John Payne, Jessica Marlier win Chattanooga Chase 8k

University of Tennessee at Chattanooga cross country runner John Payne made his first Chattanooga Chase a winning one Monday morning from Riverview Park, and Jessica Marlier had a successful return to a race she likes but a course she doesn't.

The Chattanooga Chase 8-kilometer race is the Road Runners Club of America state championship 8k for 2017, and Payne won it in 26 minutes, 53 seconds. The 20-year-old chemical engineering major from Portland, Tenn., is enrolled in the current summer-school session and hustled back to do homework, so he didn't try to duplicate Seth Ruhling's double victory in the 2016 8k and 1-mile race.

Bryson Harper, who won the 8k in 2008 and 2009 in 27:07 and 26:08, was third Monday in 27:20 in the 50th running of the Chattanooga Chase and then won the 1-miler in 4:45.

Nathan Holland was second in the 8k in 27:12, and 16-year-old Adan Rodriguez was fourth in 28:25. Kevin Huwe, masters winner Geno Phillips, Ryan Schumacher and Chad Dean also finished in less than 29 minutes. Ruhling was ninth in 29:23, and grand masters winner Dean Thompson was 10th in 29:31.

Marlier, 31, was the first female finisher and 19th overall in 31:24, and Rachel Mason - who won the Chickamauga Chase last month and the Market Street Mile on May 6 - was the women's runner-up in 33:14.

Jennifer Huwe was the second-place woman in the 1-mile in 5:58, and 45-year-old Dianna Leun was the female masters victor in both races in 34:50 and 6:19. Tripp McCallie was the 1-mile men's masters winner in 5:13.

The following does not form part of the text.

2.04, 13.76], [0.0, 0.22, 15.63], [-1.77, 1.72, 16.1], [-3.53, 4.36, 16.1], [-3.53, 3.22, 16.58], [-1.77, 1.4, 18.45], [-3.53, 2.91, 18.92], [-1.77, 0.27, 18.92], [-1.77, 4.41, 19.4], [-17.63, 2.58, 21.28], [-1.71, 4.09, 21.71], [-3.49, 1.44, 21.69], [-3.47, 0.29, 22.13], [-1.7, 3.7, 24.04], [-3.6, -0.03, 24.44], [-1.82, 2.58, 24.52], [-1.93, 1.48, 25.05], [-15.89, 1.88, 7.36], [-17.66, 3.27, 7.75], [-15.9, 0.7, 7.67], [-15.9, 4.78, 8.0], [-14.13, 3.13, 10.11], [-15.9, 4.62, 10.44], [-0.0, 1.98, 10.51], [-17.66, 0.82, 10.92], [-15.9, 4.31, 12.8], [0.0, 0.54, 13.28], [-15.9, 3.17, 13.28], [-15.9, 2.04, 13.76], [-14.13, 0.22, 15.63], [-15.9, 1.72, 16.1], [0.0, 4.36, 16.1], [-17.66, 3.22, 16.58], [-15.9, 1.4, 18.45], [0.0, 2.91, 18.92], [-15.9, 0.27, 18.92], [-15.9, 4.41, 19.4], [-14.13, 2.63, 21.27], [-15.87, 4.16, 21.76], [-17.66, 1.47, 21.79], [-0.02, 0.35, 22.31], [-15.84, 3.76, 24.09], [-0.11, -0.01, 24.72], [-15.88, 2.59, 24.45], [-15.93, 1.45, 24.9], [-14.13, 0.09, 40.59], [-16.34, 4.89, 39.32], [-16.35, 2.24, 39.44], [-14.14, 1.08, 38.05], [-14.14, 3.72, 38.02], [-16.35, 0.38, 36.82], [-14.14, 4.86, 35.55], [-14.14, 2.2, 35.53], [-11.93, 1.09, 34.3], [-11.93, 3.76, 34.31], [-14.14, 0.35, 33.04], [-16.35, 4.88, 31.79], [-16.35, 2.21, 31.78], [-14.14, 1.09, 30.57], [-14.14, 3.75, 30.49], [-11.95, 0.39, 29.32], [-14.14, 4.82, 27.92], [-14.14, 2.14, 27.99], [-11.99, 1.1, 26.82], [-11.94, 3.79, 27.01], [-0.88, 0.09, 40.59], [-3.09, 4.89, 39.32], [-3.1, 2.24, 39.44], [-0.89, 1.08, 38.05], [-0.89, 3.72, 38.02], [-3.1, 0.38, 36.82], [-0.89, 4.86, 35.55], [-0.89, 2.2, 35.53], [-16.35, 1.09, 34.3], [-16.35, 3.76, 34.31], [-0.89, 0.35, 33.04], [-3.1, 4.88, 31.79], [-3.1, 2.21, 31.78], [-0.88, 1.09, 30.55], [-0.89, 3.75, 30.52], [-16.32, 0.39, 29.32], [-0.86, 4.84, 28.02], [-0.8, 2.15, 28.01], [-16.29, 1.1, 26.82], [-16.34, 3.79, 27.01], [-5.3, 0.09, 40.59], [-7.51, 4.89, 39.32], [-7.51, 2.24, 39.44], [-5.31, 1.08, 38.05], [-5.3, 3.72, 38.02], [-7.51, 0.38, 36.82], [-5.3, 4.86, 35.55], [-5.31, 2.2, 35.53], [-3.1, 1.09, 34.3], [-3.1, 3.76, 34.31], [-5.31, 0.35, 33.04], [-7.51, 4.88, 31.79], [-7.51, 2.21, 31.78], [-5.31, 1.06, 30.56], [-5.31, 3.7, 30.43], [-3.11, 0.46, 29.3], [-5.31, 4.82, 28.02], [-5.3, 2.07, 27.67], [-2.88, 1.12, 26.8], [-3.08, 3.79, 27.04], [-9.71, 0.09, 40.59], [-11.92, 4.89, 39.32], [-11.93, 2.24, 39.44], [-9.72, 1.08, 38.05], [-9.72, 3.72, 38.02], [-11.93, 0.38, 36.82], [-9.72, 4.86, 35.55], [-9.72, 2.2, 35.53], [-7.51, 1.09, 34.3], [-7.51, 3.76, 34.31], [-9.72, 0.35, 33.04], [-11.93, 4.88, 31.79], [-11.93, 2.21, 31.78], [-9.73, 1.09, 30.55], [-9.72, 3.75, 30.52], [-7.51, 0.46, 29.3], [-9.75, 4.84, 28.02], [-9.81, 2.15, 28.01], [-7.73, 1.12, 26.8], [-7.53, 3.79, 27.04]], "largest_force_eV_per_A": 0.213}, "run_times": ["structure search with the learned potential PET-MAD and D3 (220 atoms): 610 s on 16 vCPUs (AMD EPYC).", "r²SCAN+rVV10 potentials and edges of a bulk crystal in our DFT code (4 atoms): 4 s on 16 vCPUs (AMD EPYC).", "HSE06 band edges of a bulk crystal in our DFT code (4 atoms): 6 s on 16 vCPUs (AMD EPYC).", "r²SCAN+rVV10 relaxation of a slab in our DFT code, 6 runs (80 to 220 atoms): 160 to 4,135 s each on 16 vCPUs (Intel Xeon).", "r²SCAN+rVV10 single point of a slab in our DFT code, 2 runs (220 atoms): 499 to 548 s each on 60 vCPUs (Intel Xeon).", "r²SCAN+rVV10 single point of a slab in our DFT code, 3 runs (80 to 140 atoms): 111 to 217 s each on 16 vCPUs (Intel Xeon)."]}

The Memorial Day event had 812 total entrants for the two races, with some overlap, and 583 finished the 8k. It was run under a sunny sky that turned overcast before the 1-miler.

Sunny was a little bit of a challenge for the winner, but Shady even more so - Shady Circle off Hixson Pike, that is.

"It was a little warmer than I expected," said Payne, who admitted he was prepared for rain. "I think I ran the race I wanted to, but I could have scouted better. I didn't know Shady was as long as it was."

That part of the 4.97-mile course provided tiring climbs preceding the Chase's infamous Minnekahda ascent, which Payne had made on training runs.

"That hill hurts," he said. "Both of them especially - all two miles."

Marlier, who won the Chattanooga Chase in 2014 and was second to Olympian Lanni Marchant the year before, knows the feeling.

"The course is not one of my favorites," she said, "but I love the history and tradition of this race."

She also loves Chattanooga. She came to the area in 2005 to attend Southern Adventist University in Collegedale and has moved away twice but keeps coming back. She now lives in Ooltewah and works for Fleet Feet.

"It's such a great place to be. The community here is so amazing," she said.

Harper, who had success both as a runner and coach for Bryan College but now works for Unum in Chattanoogan, didn't get to run for a while because of a torn ACL in his right knee and a cracked right tibia - not from his "dangerous" pursuits such as hang gliding and motorcycle riding but from playing soccer - but he started running again last August and won the Karen Lawrence Run on New Year's Eve.

And at 28 he's not far off his Chattanooga Chase pace of eight years ago. His 1-mile win Monday came in his first time to run both Chase races.